The Ketubah and plural marriage changed things for the better and would not be allowed.


A Ketubah was a marriage document.  It was negotiated by the woman/man and their families before marriage.  Romeo and Juliette was a cautionary tale of love marriages, they failed, and people died.  Arranged marriages were the standard, but we assume "arrange," meant that the parents arranged them, but that's not true.  Arranged meant the marriage was negotiated and the family was arranged by design.  They negotiated.


The new couple would carefully craft out their places in the marriage.  She was the head of the household, or the head of the farm, or the head of the kitchen or the wash... and the women had names you've heard.  The House Wife, The Farm Wife, the Washer Wife.  Each aspect of a household, laid out in areas of responsibility.  Just as the word for "Submit," means a woman submitting to a man as a Captain to a General, the Captain was expected to bring skills, talents, and leadership to one aspect of the Household or the entire household, although that would have been horrible.  Larger households would have been a nightmare to run by one person and probably one in a thousand could do it well.  So, the Ketubah.


The Ketubah was negotiated.  The family would sit down with close relatives (father, mother) and hash out what the authorities would be, and how they would apply.  She would generally be in charge of the household, and that could be as little as two room with a wash closet, or as large as an estate.  To get around the loss of other women to help, they would talk servants, paid help, and other employees.  She would run the house, he would run the business and often be the head of the Family, making the larger decisions.  If it were a plural family, servants would not be an issue, but a new potential wife would be asked to negotiate with the existing wife for her place in the family.  She might take over washing, or cooking, or childcare, splitting the duties and easing the burden on everyone. 


But the Ketubah was more than just that.  It was security.  It also covered what happens in a divorce, what happens to the kids, and offered (speculation) a power of authority for one wife to speak in his name in the event he was incapacitated to continue the family, or to dissolve it, with allotments to each of the women.
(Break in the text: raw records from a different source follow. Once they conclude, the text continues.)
Estimates, from a fitted model

For each compound: ML-estimated highest phonon frequency [cm⁻¹]; ML-estimated melting point [kelvin]; ML-estimated Debye temperature [kelvins]
Ho12Pr2Sm7, 144 1307 160
Yb2ZnS4, 347 1749 260
Pb0.4Sn0.4In0.2Te0.5N0.5, 519 952 180
Na2SnF6 (sodium hexafluorostannate(IV)), 604 980 310
Tl3PS3, 468 641 120
Li8Sm7O10 (Cmmm), 555 1706 410
Cl6In2K2, 282 592 170
FeGeO6Sr2, 711 1669 490
Cu2GeO4Zn, 750 1254 330
CuNTi2, 578 1817 500
CoMoO4Sn, 763 1246 300
Li3Eu2CdSbAs2, 295 1349 250
Br24Ho2La3Rb9, 190 955 140
CaCl8Nb2O2, 752 643 210
Hf0.29Zr0.71SiO4, 1023 2186 670
Na0.94Rb0.06F, 281 1179 450
Mn2RhGe2, 298 1376 340
Al3Bi4NdO12, 796 1463 360
C2DyNi2, 886 1858 410
Fe0.8Ni0.2As, 324 1203 400
C3ORbS3, 1851 557 190
GeN4PtRb2Sr2, 851 1384 250
Cl9Rb3Sc2, 339 975 210
BaS9Se3Sn (P-6c2), 438 724 190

Predictions of a model fitted to DFT:

SrCaMg4BiSb3 (C2/c), (010) surface by ML-r2SCAN → ionization energy 4.0 eV
CrOF (P21/c), (100) surface by ML-r²SCAN+rVV10 → ionization energy 6.4 eV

* MnReSi4 in P21/m, (210) surface: ML-r²SCAN work function 4.65 eV
* RbHf7N8 in P3m1: ML-r²SCAN shear modulus 124 GPa
* Al(111) on CaO(110): ML-r²SCAN+rVV10 with HSE06 band edges electron barrier 1.26 eV
* crystalline TiYN$_{2}$/a-ZrO$_{2}$ interface: ML-r²SCAN (remark: a learned potential made the glass) unrelaxed work of separation 2.42 J/m²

Estimates from a network trained on simulations (not first-principles results)

Crystal, Space group, Case, Theory, Remark, Result
Nb3F7, Cmce, -, ML-r2SCAN+rVV10, -, estimated band gap 1.1 eV
MoPd12Al3, P2/m, -, ML-DFT-r2SCAN, -, electron-phonon resistivity at 300 K 33 μΩ-cm
SrPrGaO4, Pna21, -, ML-rev-vdW-DF2, -, E_f -2.9 eV atom⁻¹
Sc3CrO6, R-3, Cr self-interstitial (Cr_i), "an ML model of the study of a defect (r2SCAN, against HSE06's band edges)", further charges may be stable, "defect formation energy E_f (EF at midgap, most favorable chemical potentials) 2.9 eV"
La/ZnO (000-1), -, -, ML-r2SCAN with HSE06 band edges, this method failed a lab check, n-type barrier height -0.2 eV
monolayer WSSe (S side down) on ZrSiTe, -, -, ML-r2SCAN+rVV10 with HSE06 band edges, this method failed a lab check, n-type barrier height 0.9 eV
CrAl15C12, R3m, (11-23) facet, ML-DFT-r2SCAN, -, surface energy per unit area 1.7 J/m^2
YAtI2, C2/m, -, ML-r2SCAN+rVV10, -, E_f -1.5 eV atom⁻¹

Estimates, from a fitted model

ML-estimated incompressibility [gigapascals]:
CoGd2S4 (Fd-3m) is 80
beryllium tetrafluoroborate (Be(BF4)2) is 10.8
SrScSi4N7 is 192
CaGe0.05Sb1.95 is 37.0
boron monoxide (BO) is 43.1
Ba7Sr2Cu5O20 (R-3m) is 89
BaNa0.5Li0.5O3 is 65
AgPrSiO4 is 113
ZrIr4Zn12 is 144
Na3Li12Zn4As3S19 is 37.4
Ti2AlO is 155
SrCr2Si2O8 is 102
PrSn2 is 57
Fe(BrO3)3 is 33.0
Sr3Nb2NiO9 (P-3m1) is 150
Fe2Ge4Ba3O14 is 84
Ca2ZrS0.8Te3.2 (Cmmm) is 39.8
Ir0.3Cr0.7O2 is 254
Ca2P3 is 57
MgNiSe2 is 62
ZrAsS is 114
Mg0.91Te0.09Se is 52
Cs1.9K0.1SeBr6 is 14.1
CsLa4NdTe8 is 36.0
Properties predicted by machine learning for possibly hypothetical materials (not first-principles results).

With ML-HSE06 hybrid DFT, we obtain for Hf4K2O9 [C2/m, No. 12] a reflectance in the transparent region below the gap of 0.083.
Calculations on Lu3DyS6 [P2_1/m, No. 11] with ML-HSE06 hybrid DFT yield a reflectance in the transparent region below the gap of 0.181.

Estimates, from a fitted model

Columns: ML-estimated highest phonon frequency [cm⁻¹]; ML-estimated Debye temperature [K]; ML-estimated average atomic volume [Å³]; ML-estimated temperature of fusion [kelvin]
AuSBr7, 430 104 32.1 339
P5S8.82Se0.18, 624 207 24.1 608
Ga3As2H26Te8N10, 2494 214 14.84 559
Cs2LiFeCl6, 326 188 26.7 761
KNa2CN2, 1719 335 16.50 864
H5Cl5O12, 2450 208 13.59 222
K3YO8, 909 305 15.75 1014
BaH2CClS3 (C2/m), 2535 217 20.0 723
NaAlH2SeO5, 1933 468 10.54 850
Cd3CoRuO6, 638 335 12.15 1430
CeH4C4O10, 3016 353 11.21 696
FeSBr, 428 208 22.1 908
Hg0.97Cd0.03S, 323 146 24.3 914
Ca(LiO)2, 520 720 10.67 1874
La4Se2SN2, 489 242 24.4 1850
Mg2Re2O7, 747 543 10.66 1685
LaGe3Au, 226 256 20.9 1247
Lu2Se3 (R-3c), 196 216 26.8 1960
ZnCr6Ge2Pb10O32F2, 995 249 15.01 1109
ScVS8P2, 625 253 22.9 1056
Na5H6N9C4, 3459 368 11.61 747
RbBi2SbS6, 350 180 26.9 927
Mn0.9Ni0.1AgO2.058, 650 320 11.97 1447
TiMn4Se10, 274 244 21.8 1179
| Compound | Space group | Method | Result |
|---|---|---|---|
| (102) LuRhGe4 surface | I4/mcm, #140 | ML-r2SCAN | work function 4.21 eV |
| Al10InSn3N8 | Cmmm | ML-r2SCAN | formation energy -1.11 eV per atom |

It covered children, raising them, and expectations.  A woman knew her place, and had a place.  This is where the saying came from. If a woman got into the cake of another wife, she would be told, 'Woman, mind (or know) your place."  Marriages arranged like this had a terrible divorce rate.  It was almost 4%  Compared to love marriages where it's nearly 60% when people bother to marry.



It didn't leave women destitute, or at the mercy of unscrupulous men.